1904.02(h) Office Actions and Responses 
The USPTO will send the first Office action in a §66(a) application to the IB. The first Office action is known as a provisional refusal and must be reviewed by the IB. If the provisional refusal meets the applicable requirements ( see TMEP §§1904.03 et seq.), the IB will process the refusal and send it to the holder (i.e., the §66(a) applicant). The IB notifies the USPTO of the date on which it processed the refusal, and the USPTO updates the Trademark database with this information. A response to the Office action must be sent to the USPTO, not the IB, and is due in the USPTO within six months of the date on which the USPTO sent the action to the IB, notthe date on which the refusal was processed by the IB. 15 U.S.C. §1062(b); 37 C.F.R. §2.62(a); TMEP § 1904.03(c). Failure to respond to the Office action within the time provided will result in abandonment of the application. 15 U.S.C. §1062(b); 37 C.F.R. §2.65(a). See TMEP § 711 regarding the deadline for response to an Office action and TMEP §§ 718.02 and 718.03-718.03(a) regarding abandonment for failure to respond or incomplete response to an Office action.
A priority action or suspension notice may be issued as a first Office action in a §66(a) application. An examiner’s amendment or a combined examiner’s amendment/priority action ( see TMEP §§707 et seq., 708.05) may not be issued as a first Office action because the IB will not accept such amendments.
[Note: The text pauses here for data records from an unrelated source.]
Simulation summary

compound; system; theory; remark; mole fraction in the saturated vapor at a total pressure of 1 Torr
gaseous Be2B4H16 in the saturated vapor over solid Be(BH4)2; one-dimensional polymer, space group I41cd, primitive-cell Z = 8; rev-vdW-DF2; "this method missed its lab check on differences between like compounds; melting and decomposition are ignored; this functional's sublimation energies depend on the pseudopotentials"; 2.9e-05
gaseous W2Cl8O2 in the saturated vapor over solid WOCl4; chain structure, space group I4, 1 formula unit per primitive cell; r2SCAN+rVV10//rev-vdW-DF2; "the same calculation in rev-vdW-DF2 missed its lab check on differences between like compounds; melting and decomposition are ignored"; 1.6e-05
gaseous MoC4F6O4 in the saturated vapor over solid Mo2(O2CCF3)4; crystalline molecular solid, P-1 symmetry, primitive-cell Z = 1; PBE0-D4//rev-vdW-DF2; "the same calculation in rev-vdW-DF2 missed its lab check on differences between like compounds; melting and decomposition are ignored; this method overstates metal-organics' vapor pressures, on average over tenfold; a very soft mode may overstate the entropy and pressure"; 2.2e-26
gaseous Mg2(dmamp)2(acac)2 in the saturated vapor over solid Mg2(dmamp)2(acac)2; crystalline molecular solid, P-1 symmetry, primitive-cell Z = 1; rev-vdW-DF2; "this method missed its lab check on differences between like compounds; melting and decomposition are ignored; this method overstates metal-organics' vapor pressures, on average over tenfold; this functional's sublimation energies depend on the pseudopotentials"; 1
gaseous Ta2I10 in the saturated vapor over solid Ta2I10; molecular crystal, space group P-1, 1 formula unit per primitive cell, hypothetical packing copied from the Nb analogue; r2SCAN+rVV10//rev-vdW-DF2; "the same calculation in rev-vdW-DF2 missed its lab check on differences between like compounds; melting and decomposition are ignored; the crystal's vibrations may need more k-points"; 1.8e-06
gaseous Os3(CO)12 in the saturated vapor over solid Os3(CO)12; molecular crystal, space group P21/c, 4 formula units per primitive cell; rev-vdW-DF2; "this method missed its lab check on differences between like compounds; melting and decomposition are ignored; this method overstates metal-organics' vapor pressures, on average over tenfold; this functional's sublimation energies depend on the pseudopotentials"; 1
gaseous Ga2(C2H7N2)2(Me)4 in the saturated vapor over solid Ga2(C2H7N2)2(Me)4 (C2H7N2 has SMILES CN(C)[NH-]); crystalline molecular solid, P-1 symmetry, primitive-cell Z = 1; r2SCAN+rVV10//rev-vdW-DF2; "the same calculation in rev-vdW-DF2 missed its lab check on differences between like compounds; melting and decomposition are ignored"; 1
gaseous Ga2(C8H18As)2(Et)4 in the saturated vapor over solid Ga2(C8H18As)2(Et)4 (C8H18As has SMILES CC(C)(C)[As-]C(C)(C)C); molecular solid in P2/c, primitive cell of 2 formula units, assumed to pack like the corresponding indium compound; rev-vdW-DF2; "this method missed its lab check on differences between like compounds; melting and decomposition are ignored; this method overstates metal-organics' vapor pressures, on average over tenfold; this functional's sublimation energies depend on the pseudopotentials"; 0.60
gaseous Sn2(OiPr)2Cl2 in the saturated vapor over solid Sn2(OiPr)2Cl2; molecular crystal, space group P21/c, 2 formula units per primitive cell; rev-vdW-DF2; "this method missed its lab check on differences between like compounds; melting and decomposition are ignored; this method overstates metal-organics' vapor pressures, on average over tenfold; the molecule's bonding changes as it leaves the crystal; this functional's sublimation energies depend on the pseudopotentials"; 1
gaseous Ga2(dmae)2(Me)4 in the saturated vapor over solid Ga2(dmae)2(Me)4; molecular crystal, space group Pna21, hypothetical packing copied from the In analogue; rev-vdW-DF2; "this method missed its lab check on differences between like compounds; melting and decomposition are ignored; this method overstates metal-organics' vapor pressures, on average over tenfold; this functional's sublimation energies depend on the pseudopotentials"; 0.59
gaseous Zn2(C10H24N3O)2(Et)2 in the saturated vapor over solid Zn2(C10H24N3O)2(Et)2 (C10H24N3O has SMILES CN(C)CC([O-])(CN(C)C)CN(C)C); crystalline molecular solid, P-1 symmetry, primitive-cell Z = 1; PBE0-D4//rev-vdW-DF2; "the same calculation in rev-vdW-DF2 missed its lab check on differences between like compounds; melting and decomposition are ignored; this method overstates metal-organics' vapor pressures, on average over tenfold"; 0.22
gaseous ZnC5H13NO in the saturated vapor over solid Zn4(dmae)4(Me)4; molecular crystal, space group P42/n, Z = 2 in the primitive cell; rev-vdW-DF2; "this method missed its lab check on differences between like compounds; melting and decomposition are ignored; this method overstates metal-organics' vapor pressures, on average over tenfold; this functional's sublimation energies depend on the pseudopotentials"; 0.99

However, under certain circumstances, a no-call examiner’s amendment may be issued in a first Office action to remove certain parenthetical wording from an identification of goods/services if the application is otherwise in condition for approval for publication. See TMEP §1904.02(c) regarding opinion language of the International Bureau. In addition, examiner’s amendments and combined examiner’s amendments/priority actions may be issued as second and subsequent actions if authorized by the applicant, someone with legal authority to bind the applicant (e.g., a corporate officer or general partner of a partnership), or a practitioner authorized to practice before the USPTO pursuant to 37 C.F.R. §11.14 ("qualified practitioner"). See TMEP §§602 et seq. regarding persons who are authorized to represent applicants, registrants, and parties to proceedings before the USPTO.
The USPTO will send second and subsequent Office actions directly to the applicant, at the correspondence address set forth in the request for extension of protection to the United States, or to the correspondence address provided in a subsequent communication filed in the USPTO. See TMEP §§609.01(a) and 1904.02(i) regarding correspondence in §66(a) applications.